**What to do:** Start at the line below containing "In Cu2Sn3Pb, every" and stop at the line containing "Cu2Sn3Pb (Pn-3m), relaxed in LDA". Repeat every line of that stretch exactly, and nothing outside it.

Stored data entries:
Relaxed structures: MgCdPb2O4

In MgCdPb2O4, every Mg atom was replaced by Cu, Zn or Ge. Each began in the structure of MgCdPb2O4, and the atoms and the lattice relaxed within its symmetry.

CdCuPb2O4 (I4mm), unstable to distortion according to a learned potential, relaxed in rVV10:
{"group": "I4mm", "cell": {"a": 5.759, "c": 25.176}, "sites": [["Cd", "2a", 0, 0, 0.8019], ["Cd", "4b", 0, 0.5, 0.3674], ["Cu", "2a", 0, 0, 0.3234], ["Cu", "4b", 0, 0.5, 0.018], ["O", "8c", 0.2359, 0.2359, 0.3322], ["O", "8c", 0.2493, 0.2493, 0.0084], ["O", "8c", 0.2496, 0.2496, 0.6658], ["Pb", "2a", 0, 0, 0.1166], ["Pb", "2a", 0, 0, 0.4603], ["Pb", "2a", 0, 0, 0.6163], ["Pb", "2a", 0, 0, 0.9601], ["Pb", "4b", 0, 0.5, 0.2126]]}

ZnCdPb2O4 (I4mm), unstable to distortion according to a learned potential, relaxed in rVV10:
{"group": "I4mm", "cell": {"a": 5.857, "c": 25.306}, "sites": [["Cd", "2a", 0, 0, 0.8051], ["Cd", "4b", 0, 0.5, 0.3621], ["O", "8c", 0.2416, 0.2416, 0.3333], ["O", "8c", 0.2496, 0.2496, 0.6672], ["O", "8c", 0.2497, 0.2497, 0.0056], ["Pb", "2a", 0, 0, 0.1204], ["Pb", "2a", 0, 0, 0.4588], ["Pb", "2a", 0, 0, 0.6201], ["Pb", "2a", 0, 0, 0.9584], ["Pb", "4b", 0, 0.5, 0.2136], ["Zn", "2a", 0, 0, 0.3204], ["Zn", "4b", 0, 0.5, 0.0205]]}

CdGePb2O4 (I4mm), unstable to distortion according to a learned potential, relaxed in rVV10:
{"group": "I4mm", "cell": {"a": 5.722, "c": 27.172}, "sites": [["Cd", "2a", 0, 0, 0.8069], ["Cd", "4b", 0, 0.5, 0.3662], ["Ge", "2a", 0, 0, 0.3033], ["Ge", "4b", 0, 0.5, 0.0331], ["O", "8c", 0.2336, 0.2336, 0.335], ["O", "8c", 0.2493, 0.2493, 0.0002], ["O", "8c", 0.2495, 0.2495, 0.6676], ["Pb", "2a", 0, 0, 0.123], ["Pb", "2a", 0, 0, 0.455], ["Pb", "2a", 0, 0, 0.6227], ["Pb", "2a", 0, 0, 0.9553], ["Pb", "4b", 0, 0.5, 0.2122]]}

Relaxed crystal structures

RbFeW2O8 (P-3m1), relaxed in r2SCAN:
{"group": "P-3m1", "cell": {"a": 5.722, "c": 7.446}, "sites": [["Rb", "1a", 0, 0, 0], ["Fe", "1b", 0, 0, 0.5], ["W", "2d", "1/3", "2/3", 0.2674], ["O", "2d", "1/3", "2/3", 0.0338], ["O", "6i", 0.1618, 0.8382, 0.3418]]}

Sr2YWO6 (P21/c), relaxed in r2SCAN:
{"group": "P2_1/n", "cell": {"a": 5.798, "b": 5.827, "c": 8.234, "beta": 90.62}, "sites": [["Y", "2a", 0, 0, 0], ["W", "2d", 0, 0, 0.5], ["Sr", "4e", 0.9934, 0.5381, 0.2521], ["O", "4e", 0.0746, 0.9848, 0.2659], ["O", "4e", 0.3052, 0.2239, 0.9579], ["O", "4e", 0.2278, 0.6921, 0.9652]]}

Ca2VWO6 (P21/c), relaxed in r2SCAN:
{"group": "P2_1/n", "cell": {"a": 5.399, "b": 5.541, "c": 7.71, "beta": 89.88}, "sites": [["V", "2a", 0, 0, 0], ["W", "2d", 0, 0, 0.5], ["Ca", "4e", 0.9908, 0.5493, 0.2485], ["O", "4e", 0.081, 0.9768, 0.2558], ["O", "4e", 0.3051, 0.213, 0.9562], ["O", "4e", 0.2097, 0.6974, 0.9597]]}

Sr2VWO6 (I4/m), relaxed in r2SCAN:
{"group": "I4/m", "cell": {"a": 5.573, "c": 7.909}, "sites": [["Sr", "4d", 0, 0.5, 0.25], ["V", "2a", 0, 0, 0], ["W", "2b", 0, 0, 0.5], ["O", "4e", 0, 0, 0.2547], ["O", "8h", 0.2325, 0.2792, 0]]}
Relaxed structures: YAlN2

In YAlN2, every Al atom was replaced by Sc, Ga or In. Each began in the structure of YAlN2, and the atoms and the lattice relaxed within its symmetry.

YGaN2 (P3m1), held on the lattice of YAlN2, relaxed in LDA (VASP):
{"group": "P3m1", "cell": {"a": 3.431, "c": 5.403}, "sites": [["Ga", "1a", 0, 0, 0.996], ["N", "1a", 0, 0, 0.6469], ["N", "1c", "2/3", "1/3", 0.0866], ["Y", "1c", "2/3", "1/3", 0.5069]]}

Relaxed structures: Cu2Sn3Pb

In Cu2Sn3Pb, every Cu atom was replaced by Co, Pd, Ag or Au. Each began in the structure of Cu2Sn3Pb, and the atoms and the lattice relaxed within its symmetry.

Cu2Sn3Pb (Pn-3m), relaxed in HSE06 (our DFT code):
{"group": "Pn-3m", "origin": 2, "cell": {"a": 6.53}, "sites": [["Cu", "4c", 0, 0, 0.5], ["Pb", "2a", 0.25, 0.25, 0.25], ["Sn", "6d", 0.25, 0.25, 0.75]]}

Cu2Sn3Pb (Pn-3m), relaxed in LDA (SIESTA):
{"group": "Pn-3m", "origin": 2, "cell": {"a": 6.402}, "sites": [["Cu", "4c", 0, 0, 0.5], ["Pb", "2a", 0.25, 0.25, 0.25], ["Sn", "6d", 0.25, 0.25, 0.75]]}

Co2Sn3Pb (Pn-3m), relaxed in PBEsol (our DFT code):
{"group": "Pn-3m", "origin": 2, "cell": {"a": 6.191}, "sites": [["Co", "4c", 0, 0, 0.5], ["Pb", "2a", 0.25, 0.25, 0.25], ["Sn", "6d", 0.25, 0.25, 0.75]]}

Pd2Sn3Pb (Pn-3m), relaxed in PBEsol (our DFT code):
{"group": "Pn-3m", "origin": 2, "cell": {"a": 6.519}, "sites": [["Pb", "2a", 0.25, 0.25, 0.25], ["Pd", "4c", 0, 0, 0.5], ["Sn", "6d", 0.25, 0.25, 0.75]]}

Ag2Sn3Pb (Pn-3m), relaxed in PBEsol (our DFT code):
{"group": "Pn-3m", "origin": 2, "cell": {"a": 6.741}, "sites": [["Ag", "4c", 0, 0, 0.5], ["Pb", "2a", 0.25, 0.25, 0.25], ["Sn", "6d", 0.25, 0.25, 0.75]]}

Au2Sn3Pb (Pn-3m), relaxed in PBEsol (our DFT code):
{"group": "Pn-3m", "origin": 2, "cell": {"a": 6.735}, "sites": [["Au", "4c", 0, 0, 0.5], ["Pb", "2a", 0.25, 0.25, 0.25], ["Sn", "6d", 0.25, 0.25, 0.75]]}

Au2Sn3Pb (Pn-3m), relaxed in HSE06 (our DFT code):
{"group": "Pn-3m", "origin": 2, "cell": {"a": 6.783}, "sites": [["Au", "4c", 0, 0, 0.5], ["Pb", "2a", 0.25, 0.25, 0.25], ["Sn", "6d", 0.25, 0.25, 0.75]]}

Au2Sn3Pb (Pn-3m), relaxed in HISS (our DFT code):
{"group": "Pn-3m", "origin": 2, "cell": {"a": 6.758}, "sites": [["Au", "4c", 0, 0, 0.5], ["Pb", "2a", 0.25, 0.25, 0.25], ["Sn", "6d", 0.25, 0.25, 0.75]]}

Au2Sn3Pb (Pn-3m), relaxed in LDA (SIESTA):
{"group": "Pn-3m", "origin": 2, "cell": {"a": 6.689}, "sites": [["Au", "4c", 0, 0, 0.5], ["Pb", "2a", 0.25, 0.25, 0.25], ["Sn", "6d", 0.25, 0.25, 0.75]]}

Ag2Sn3Pb (Pn-3m), held on the lattice of Cu2Sn3Pb, relaxed in r2SCAN (our DFT code):
{"group": "Pn-3m", "origin": 2, "cell": {"a": 6.498}, "sites": [["Ag", "4c", 0, 0, 0.5], ["Pb", "2a", 0.25, 0.25, 0.25], ["Sn", "6d", 0.25, 0.25, 0.75]]}

Ag2Sn3Pb (Pn-3m), held on the lattice of Cu2Sn3Pb, relaxed in PBEsol (our DFT code):
{"group": "Pn-3m", "origin": 2, "cell": {"a": 6.458}, "sites": [["Ag", "4c", 0, 0, 0.5], ["Pb", "2a", 0.25, 0.25, 0.25], ["Sn", "6d", 0.25, 0.25, 0.75]]}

**The completed task:**
In Cu2Sn3Pb, every Cu atom was replaced by Co, Pd, Ag or Au. Each began in the structure of Cu2Sn3Pb, and the atoms and the lattice relaxed within its symmetry.

Cu2Sn3Pb (Pn-3m), relaxed in HSE06 (our DFT code):
{"group": "Pn-3m", "origin": 2, "cell": {"a": 6.53}, "sites": [["Cu", "4c", 0, 0, 0.5], ["Pb", "2a", 0.25, 0.25, 0.25], ["Sn", "6d", 0.25, 0.25, 0.75]]}

Cu2Sn3Pb (Pn-3m), relaxed in LDA (SIESTA):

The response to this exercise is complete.